We are using resilience4j retry functionality to retry the sendMessage method. This works fine in case of a single request. Consider a case when multiple requests are processed parallely and all of them fails with an exception. In this case, these requests will be retried and there is a chance that one thread will start the publisher while the other will stop it and it will throw exceptions again. How to handle this scenario in a cleaner way?

Kaushik Das
  • 99
  • 1
  • 1
  • 8
  • Please explain why this is a problem: `one thread will start the publisher while the other will stop it and it will throw exceptions again`. To me, it sounds like it works as the design. – yoni May 30 '22 at 09:46
  • Consider a case when 10 threads are processing requests parallely, and all of them are at this line -> publisher.publish(msg). Now say because of network or other issue, they fail and all of them throws exceptions. And say on first retry, the operation should succeed as we are stopping the publisher and starting again. But this work of stopping and starting will be done by all the 10 individual threads and there is a chance that a thread t1 stopped the publisher and started it, but before the message is published, thread t2 stops the publisher, then t1 will throw an exception again. – Kaushik Das May 30 '22 at 10:38
  • That shouldn't happen as the publisher is stopped and restarted and any transient errors should be resolved by then. I know this design is wrong, my question is how can we handle it in a cleaner way so we don't run in a situation where the publisher is stopped and started again and again and it keeps on throwing exceptions – Kaushik Das May 30 '22 at 10:48

1 Answers1

0

It isn't clear why the whole publisher should be stopped in case of failure.
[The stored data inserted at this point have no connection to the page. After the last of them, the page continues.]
First-principles data

Compound & Theory & Remark & Result \\
\hline
single Cu adatom on the Ta(110) surface whose outermost layer is one-quarter Ge & transition-state theory on r²SCAN+rVV10 & not checked against measurements; a lower site may have been missed; the clean slab's structure differs between functionals; the added element's arrangement is assumed & surface-diffusion hop rate per path, lowest-barrier direction, 25 °C 9400 s⁻¹; surface-diffusion hop rate per path, lowest-barrier direction, 100 °C 500000 s⁻¹; surface-diffusion hop rate per path, lowest-barrier direction, 250 °C 4.7e+07 s⁻¹; surface-diffusion hop rate per path, lowest-barrier direction, 400 °C 5.8e+08 s⁻¹ \\
Mo adatom on Ag(2 ML)/Mo(110), pseudomorphic & transition-state theory on RPBE with r²SCAN+rVV10's prefactor & not checked against measurements; a lower site may have been missed; the added element's arrangement is assumed; only a scale, as the barrier is under 3 kT & surface-diffusion hop rate per path, lowest-barrier direction, 100 °C 1.2e+11 s⁻¹; surface-diffusion hop rate per path, lowest-barrier direction, 250 °C 2.7e+11 s⁻¹; surface-diffusion hop rate per path, lowest-barrier direction, 400 °C 4.3e+11 s⁻¹ \\
single Mo adatom on the Cu(100) surface whose outermost layer is one-quarter Au & transition-state theory on r²SCAN+rVV10 & not checked against measurements; the adatom is metastable, as it's lower once it enters or rearranges the surface; the added element's arrangement is assumed & surface-diffusion hop rate per path, lowest-barrier direction, 25 °C 520000 s⁻¹; surface-diffusion hop rate per path, lowest-barrier direction, 100 °C 1.3e+07 s⁻¹; surface-diffusion hop rate per path, lowest-barrier direction, 250 °C 5.2e+08 s⁻¹; surface-diffusion hop rate per path, lowest-barrier direction, 400 °C 4e+09 s⁻¹ \\
individual Ni adatom on top of the second pseudomorphic Ni layer on Co(0001) & transition-state theory on RPBE & not checked against measurements; the added element's arrangement is assumed; only a scale, as the barrier is under 3 kT & surface-diffusion hop rate per path, lowest-barrier direction, 100 °C 1.8e+11 s⁻¹; surface-diffusion hop rate per path, lowest-barrier direction, 250 °C 3.8e+11 s⁻¹; surface-diffusion hop rate per path, lowest-barrier direction, 400 °C 5.7e+11 s⁻¹ \\
individual copper atom adsorbed on the (111) surface of rhodium under an equibiaxial compressive strain of 1.5% & transition-state theory on RPBE with PBEsol's prefactor & not checked against measurements; only a scale, as the barrier is under 3 kT & surface-diffusion hop rate per path, lowest-barrier direction, 250 °C 2.3e+11 s⁻¹; surface-diffusion hop rate per path, lowest-barrier direction, 400 °C 3.7e+11 s⁻¹ \\
Bi adatom on Ag(111) & transition-state theory on r²SCAN+rVV10 & this method missed its lab check on barriers; only a scale, as the barrier is under 3 kT & surface-diffusion hop rate per path, lowest-barrier direction, 25 °C 1.3e+11 s⁻¹; surface-diffusion hop rate per path, lowest-barrier direction, 100 °C 2e+11 s⁻¹; surface-diffusion hop rate per path, lowest-barrier direction, 250 °C 3.3e+11 s⁻¹; surface-diffusion hop rate per path, lowest-barrier direction, 400 °C 4.4e+11 s⁻¹ \\
single Cu adatom on θ-TaN(0001), with a full layer of NH in the places of the next N & transition-state theory on RPBE with rev-vdW-DF2's prefactor & the same calculation in r2SCAN+rVV10 missed its lab check on barriers; an idealized termination & surface-diffusion hop rate per path, lowest-barrier direction, 25 °C 2.6e+08 s⁻¹; surface-diffusion hop rate per path, lowest-barrier direction, 100 °C 2.1e+09 s⁻¹; surface-diffusion hop rate per path, lowest-barrier direction, 250 °C 2.3e+10 s⁻¹; surface-diffusion hop rate per path, lowest-barrier direction, 400 °C 8.6e+10 s⁻¹ \\
adsorbed Ru monomer on a pseudomorphic Cu double layer on Ir(111) & transition-state theory on RPBE with r²SCAN+rVV10's prefactor & not checked against measurements; the adatom is metastable, as it's lower once it enters or rearranges the surface; it's partly embedded in the top layer; the added element's arrangement is assumed & surface-diffusion hop rate per path, lowest-barrier direction, 25 °C 1.9e+11 s⁻¹ \\
single Mo adatom on the W(110) surface whose outermost layer is one-quarter Pd & transition-state theory on PBEsol with r²SCAN+rVV10's prefactor & not checked against measurements; the added element's arrangement is assumed & surface-diffusion hop rate per path, lowest-barrier direction, 25 °C 1.9e-10 s⁻¹; surface-diffusion hop rate per path, lowest-barrier direction, 100 °C 5.7e-06 s⁻¹; surface-diffusion hop rate per path, lowest-barrier direction, 250 °C 0.71 s⁻¹; surface-diffusion hop rate per path, lowest-barrier direction, 400 °C 470 s⁻¹ \\
single Cu adatom on bare CoSi2(111), ending in a Si-Co-Si trilayer & transition-state theory on rev-vdW-DF2 with r²SCAN+rVV10's prefactor & the same calculation in r2SCAN+rVV10 missed its lab check on barriers & surface-diffusion hop rate per path, lowest-barrier direction, 25 °C 0.0043 s⁻¹; surface-diffusion hop rate per path, lowest-barrier direction, 100 °C 5.4 s⁻¹; surface-diffusion hop rate per path, lowest-barrier direction, 250 °C 18000 s⁻¹; surface-diffusion hop rate per path, lowest-barrier direction, 400 °C 1.7e+06 s⁻¹ \\
single Au adatom on bare Ti-terminated TiN(111) & transition-state theory on RPBE with rev-vdW-DF2's prefactor & the same calculation in r2SCAN+rVV10 missed its lab check on barriers; the program warned about an electronic state; the slab's magnetism may be an artefact; only a scale, as the barrier is under 3 kT & surface-diffusion hop rate per path, lowest-barrier direction, 250 °C 9e+10 s⁻¹; surface-diffusion hop rate per path, lowest-barrier direction, 400 °C 1.6e+11 s⁻¹ \\
Pt adatom on Ti(0001) & transition-state theory on PBEsol & the same calculation in r2SCAN+rVV10 missed its lab check on barriers; the program warned about an electronic state & surface-diffusion hop rate per path, lowest-barrier direction, 25 °C 5.6e+07 s⁻¹; surface-diffusion hop rate per path, lowest-barrier direction, 100 °C 4.7e+08 s⁻¹; surface-diffusion hop rate per path, lowest-barrier direction, 250 °C 5.4e+09 s⁻¹; surface-diffusion hop rate per path, lowest-barrier direction, 400 °C 2.1e+10 s⁻¹ \\
a single Cu adatom on Ru(0001) with a quarter monolayer of S & transition-state theory on RPBE with r²SCAN+rVV10's prefactor & not checked against measurements; the added element's arrangement is assumed & surface-diffusion hop rate per path, lowest-barrier direction, 25 °C 6.7e+07 s⁻¹; surface-diffusion hop rate per path, lowest-barrier direction, 100 °C 4.8e+08 s⁻¹; surface-diffusion hop rate per path, lowest-barrier direction, 250 °C 4.6e+09 s⁻¹; surface-diffusion hop rate per path, lowest-barrier direction, 400 °C 1.6e+10 s⁻¹ \\
a single Si adatom on monolayer MoS2 & transition-state theory on rev-vdW-DF2 with r²SCAN+rVV10's prefactor & the same calculation in r2SCAN+rVV10 missed its lab check on barriers; the search for paths was incomplete; a saddle lies slightly off the traced path; assumes that the spin changes freely along the path; functionals disagree on its spin & surface-diffusion hop rate per path, lowest-barrier direction, 25 °C 4.3e+08 s⁻¹; surface-diffusion hop rate per path, lowest-barrier direction, 100 °C 2.1e+09 s⁻¹; surface-diffusion hop rate per path, lowest-barrier direction, 250 °C 1.3e+10 s⁻¹; surface-diffusion hop rate per path, lowest-barrier direction, 400 °C 3.4e+10 s⁻¹ \\
isolated Ti adatom on graphene & transition-state theory on PBEsol with r²SCAN+rVV10's prefactor & the same calculation in r2SCAN+rVV10 missed its lab check on barriers & surface-diffusion hop rate per path, lowest-barrier direction, 25 °C 300 s⁻¹; surface-diffusion hop rate per path, lowest-barrier direction, 100 °C 41000 s⁻¹; surface-diffusion hop rate per path, lowest-barrier direction, 250 °C 1.1e+07 s⁻¹; surface-diffusion hop rate per path, lowest-barrier direction, 400 °C 2.6e+08 s⁻¹ \\
a single N adatom on Ni(111) & transition-state theory on r²SCAN+rVV10 with RPBE's prefactor & this method missed its lab check on barriers & surface-diffusion hop rate per path, lowest-barrier direction, 25 °C 5700 s⁻¹; surface-diffusion hop rate per path, lowest-barrier direction, 100 °C 420000 s⁻¹; surface-diffusion hop rate per path, lowest-barrier direction, 250 °C 5.8e+07 s⁻¹; surface-diffusion hop rate per path, lowest-barrier direction, 400 °C 8.9e+08 s⁻¹ \\
a single Zn adatom on bare α-quartz SiO2(0001), closed by siloxane bridges & transition-state theory on rev-vdW-DF2 & the same calculation in r2SCAN+rVV10 missed its lab check on barriers; the prefactor is assumed, and may be tenfold off; only a scale, as the barrier is under 3 kT & surface-diffusion hop rate per path, lowest-barrier direction, 25 °C 3.5e+12 s⁻¹; surface-diffusion hop rate per path, lowest-barrier direction, 100 °C 4.9e+12 s⁻¹; surface-diffusion hop rate per path, lowest-barrier direction, 250 °C 7.8e+12 s⁻¹; surface-diffusion hop rate per path, lowest-barrier direction, 400 °C 1.1e+13 s⁻¹ \\
a single Ru adatom on V(110) & transition-state theory on RPBE with PBEsol's prefactor & the same calculation in r2SCAN+rVV10 missed its lab check on barriers; the slab's magnetism may be an artefact & surface-diffusion hop rate per path, lowest-barrier direction, 25 °C 1.3e+06 s⁻¹; surface-diffusion hop rate per path, lowest-barrier direction, 100 °C 2.1e+07 s⁻¹; surface-diffusion hop rate per path, lowest-barrier direction, 250 °C 5.4e+08 s⁻¹; surface-diffusion hop rate per path, lowest-barrier direction, 400 °C 3.2e+09 s⁻¹ \\
individual Pd adatom on the (100) face of palladium & transition-state theory on PBEsol & the same calculation in r2SCAN+rVV10 missed its lab check on barriers & surface-diffusion hop rate per path, lowest-barrier direction, 25 °C 0.025 s⁻¹; surface-diffusion hop rate per path, lowest-barrier direction, 100 °C 17 s⁻¹; surface-diffusion hop rate per path, lowest-barrier direction, 250 °C 27000 s⁻¹; surface-diffusion hop rate per path, lowest-barrier direction, 400 °C 1.7e+06 s⁻¹ \\
Mo adatom on Au(111) & transition-state theory on PBEsol with r²SCAN+rVV10's prefactor & the same calculation in r2SCAN+rVV10 missed its lab check on barriers; only a scale, as the barrier is under 3 kT & surface-diffusion hop rate per path, lowest-barrier direction, 25 °C 1.4e+11 s⁻¹; surface-diffusion hop rate per path, lowest-barrier direction, 100 °C 2.3e+11 s⁻¹; surface-diffusion hop rate per path, lowest-barrier direction, 250 °C 4.2e+11 s⁻¹; surface-diffusion hop rate per path, lowest-barrier direction, 400 °C 5.7e+11 s⁻¹ \\
isolated Al adatom on H-covered Si(111) (H bound 1:1 to the top-layer Si atoms) & transition-state theory on PBEsol with r²SCAN+rVV10's prefactor & the same calculation in r2SCAN+rVV10 missed its lab check on barriers; the adatom is only metastable, as it can react with the surface & surface-diffusion hop rate per path, lowest-barrier direction, 25 °C 1.2e+10 s⁻¹; surface-diffusion hop rate per path, lowest-barrier direction, 100 °C 3.4e+10 s⁻¹ \\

Nevertheless, if there are real reasons for that, I would change the stop method to use an atomic timer that will restart on each message sending and stop the publisher only after at least 5 seconds (or the time needed for a message to be successfully sent) have passed from the message sending. Something like that:

@Slf4j
public class MessagePublisher {
    private static final int RETRY_MSG_UPLOAD = 10;
    @Autowired
    private MQPublisher publisher;
    private AtomicBoolean isPublisherRunning;
    private AtomicLong publishStart;


    public void startPublisher() {
       if (!isPublisherRunning.get()) {
           publisher.start();
           isPublisherRunning.compareAndSet(false, true);
       }
    }

    @Retryable(maxAttempts = RETRY_MSG_UPLOAD)
    public void sendMessage(String msg) throws InterruptedException {
        try {
            startPublisher();
            publishStart.set(System.nanoTime());
            publisher.publish(msg); // when multiple requests fail with the same exception, what will happen??
        } catch (Exception e) {
            log.error("Exception while publishing message : {}", msg, e);
            while (System.nanoTime() < publishStart.get() + 5000000000L) {
                Thread.sleep(1000);
            }
            publisher.stop();
            isPublisherRunning.compareAndSet(true, false);
            throw e;
        }
    }
}

I think it is important to mention (as you just did) that this is a terrible design, and that such calculations should be done by the publisher implementer and not by the caller.

yoni
  • 1,164
  • 2
  • 13
  • 29